Thanks —, I tried it a couple of days ago, connected the computer to the TV with apple-tv and gave my sons a smart phone each as a controller and it worked well. They are only 2 and 5 years old and I manage to keep them playing for a good two minutes, which is something like 2 hours in grown-up time
I've done everything from scratch so I'm not using anything from superhappyfuntimes, mostly because I felt C2 had all the needed parts all ready.
Anyway, this is how I've set it up so far. There are three components:
- Main game: made with construct 2
- Controller: made with construct 2
- Nodejs server, to connect the main game and the controllers
A user downloading the "package" should not have to care about the nodejs server (unless they want to). But they will have to start the nodejs server on their local computer.
The controllers will send simple input instructions to the websocket server which the server will send to the main game. The main game has "functions" like "Joined", "Dropped" and so on. A user could add new actions to send from the controller and add support for interpreting those in the main game without having to modify the nodejs websockets server. So all modifications will be done in construct 2.
The controller and the main game would be pretty simple to change. All the coding will be done in the main game (unless you want to add new actions from the controller). But if you would like a user to loose hp when another user bounces of their head that would be normal event based coding in c2 in the main game.

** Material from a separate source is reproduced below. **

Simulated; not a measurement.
{"formula": "Na2Y(CO3)F3", "space_group": "Pbca", "property": "relaxed structure and formation energy", "method": {"name": "r²SCAN", "program": "dft", "known_error": "On oxides and halides in our tests, it missed measured formation enthalpies by 0.07 eV per atom and volumes by 1% on average. Its competing phases and elements may have used any of our builds. Put on one zero, their energies agreed within 0.13 meV per atom in nine of ten, but about one magnetic run in fifty ended in another state."}, "notes": ["A learned potential took the relaxation's first steps, and DFT finished it. No distortion of lower symmetry was looked for, except any that an order of spins or orbitals brings, so the crystal may be unstable against one.", "The hull is built from a list of measured and predicted phases of these elements, in the same method. Most of those were relaxed by a learned potential and then loosely by DFT, which in a few left the potential's cell as it was.", "In our tests the cohesive energies of 22 transition metals missed by 0.4 eV per atom on average, and a compound carries its elements' errors in proportion.", "A label such as Na1 counts that element's sites, in the structure's order.", "Our list of phases has no other structure of this formula, so none was compared.", "The gap in r²SCAN is typically 20 to 30% too narrow, by our tests."], "structure": {"cell": {"a": 6.439, "b": 10.62, "c": 14.033}, "sites": [["Na", "8c", 0.0543, 0.0065, 0.1059], ["Na", "8c", 0.2352, 0.7213, 0.756], ["Y", "8c", 0.0035, 0.1842, 0.4856], ["C", "8c", 0.0041, 0.518, 0.1756], ["O", "8c", 0.0011, 0.0615, 0.7422], ["O", "8c", 0.0505, 0.1336, 0.3147], ["O", "8c", 0.0697, 0.0129, 0.5901], ["F", "8c", 0.1529, 0.6253, 0.479], ["F", "8c", 0.1954, 0.22, 0.102], ["F", "8c", 0.2073, 0.1599, 0.9203]], "relaxed_in": "r²SCAN", "before_relaxation": {"source": "a calculated one from the Materials Project", "space_group": "Pbca", "cell": {"a": 6.54, "b": 10.793, "c": 14.251}, "sites": [["Na", "8c", 0.0525, 0.0067, 0.1071], ["Na", "8c", 0.2356, 0.7217, 0.7561], ["Y", "8c", 0.0056, 0.1839, 0.4858], ["C", "8c", 0.0031, 0.5176, 0.1747], ["O", "8c", 0.0013, 0.0615, 0.741], ["O", "8c", 0.0519, 0.1324, 0.3157], ["O", "8c", 0.068, 0.0126, 0.5895], ["F", "8c", 0.1508, 0.6258, 0.4794], ["F", "8c", 0.1979, 0.2207, 0.1017], ["F", "8c", 0.2089, 0.1617, 0.9206]]}}, "values": {"formation_energy_eV_per_atom": -2.954, "energy_above_hull_meV_per_atom": 0, "cohesive_energy_eV_per_atom": 5.46, "band_gap_eV": 6.15, "gap_is_direct": true, "least_direct_gap_eV": 6.15, "density_g_per_cm3": 3.49, "volume_Å3_per_atom": 12.0, "magnetic_order": "none", "dimensions_of_bonding": 3, "is_polar": false, "nearest_neighbours_Å": {"C–O": 1.26, "Na–F": 2.19, "Na–O": 2.23, "Y–F": 2.29}, "neighbours": {"Na1": "4 F at 2.19 to 2.47 Å and 2 O at 2.28 and 2.44 Å", "Na2": "4 O at 2.23 to 2.60 Å and 2 F at 2.29 and 2.42 Å", "Y": "6 F at 2.29 to 2.36 Å and 3 O (1 at 2.38, 1 at 2.39 and 1 at 2.48 Å)", "C": "3 O (1 at 1.26, 1 at 1.28 and 1 at 1.31 Å)", "O1": "1 C at 1.26 Å and 3 Na (2 at 2.28 and 1 at 2.41 Å)", "O2": "1 C at 1.28 Å, 2 Na at 2.23 and 2.60 Å and 1 Y at 2.48 Å", "O3": "1 C at 1.31 Å, 2 Y at 2.38 and 2.39 Å and 1 Na at 2.44 Å", "F1, F2 and F3": "2 Na at 2.19 to 2.47 Å and 2 Y at 2.29 to 2.36 Å"}, "shortest_distances_of_other_pairs_Å": {"Na–Na": 3.06, "Y–Y": 3.53, "Na–Y": 3.67}, "lowest_mixture_of_other_formulas": [{"formula": "NaY(CO3)F2", "space_group": "Pnma", "share_of_atoms": 0.8, "formation_energy_eV_per_atom": -2.951, "structure_is_from": "the Materials Project"}, {"formula": "NaF", "space_group": "Fm-3m", "share_of_atoms": 0.2, "formation_energy_eV_per_atom": -2.951, "structure_is_from": "the Materials Project"}], "energy_above_that_mixture_meV_per_atom": -3}, "notes_on_the_results": {"notes": ["Through its 2 O and 4 F, Na1 shares edges with 2 Na and 4 Y, and corners with 2 Na (Na–O/F–Na 97 to 108°), 2 Y and 2 C. Through its 4 O and 2 F, Na2 shares edges with 3 Na and 2 Y, and corners with 2 Na (Na–O/F–Na 97 to 108°), 2 Y and 4 C. Through its 3 O and 6 F, Y shares faces with 2 Y, edges with 6 Na, 1 Y and 1 C, and corners with 4 Na and 1 C. Through its 3 O, C shares an edge with 1 Y, and corners with 6 Na and 1 Y.", "The formation energy is relative to bcc Na, hcp Y (ferromagnetic in r²SCAN, unlike the real metal; the moments lower that metal by about 40 meV per Y atom), graphite, O₂ molecules and F₂ molecules.", "The relaxed crystal is itself among the listed phases, one from the Materials Project, and the Materials Project or the COD lists a sample in its space group.", "No moments survive from a start with parallel spins.", "The band gap is direct, at Γ."]}, "run_times": {"relaxation_and_ground_state": ["The learned potential PET-MAD, first guess at the structure, which DFT may not use (80 atoms): 17 s on 4 vCPUs (AMD EPYC).", "r²SCAN single point, 2 runs (80 atoms): 15 s (12 k-points, spin-polarised) and 17 s (54 k-points) on 16 vCPUs (AMD EPYC).", "r²SCAN relaxation (80 atoms, 12 k-points, 5 steps): 20 s on 16 vCPUs (Intel Xeon).", "r²SCAN single point with band energies, 2 runs (80 atoms, 12 k-points): 23 s (bands at 4 k-points) and 61 s (bands at 39 k-points) on 16 vCPUs (Intel Xeon).", "Together these used 37 vCPU-minutes."]}}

I'm currently working on another construct 2 project and just did this for fun, but it there are more people interested I will of course try to make a beta release of "this", codename CrowdGaming
KFC yes but adding the need for a nodejs websockets server. The reason I looked into this from the start was because I was disappointed to find out that ios did not support webRTC which means there is no C2 multiplayer support on iOS, so I started investigating alternatives ended up with websockets did a multiplayer game with a nodejs server hosted on a amazon AWS micro instance had too much lag and figured it would be better on LAN which it was.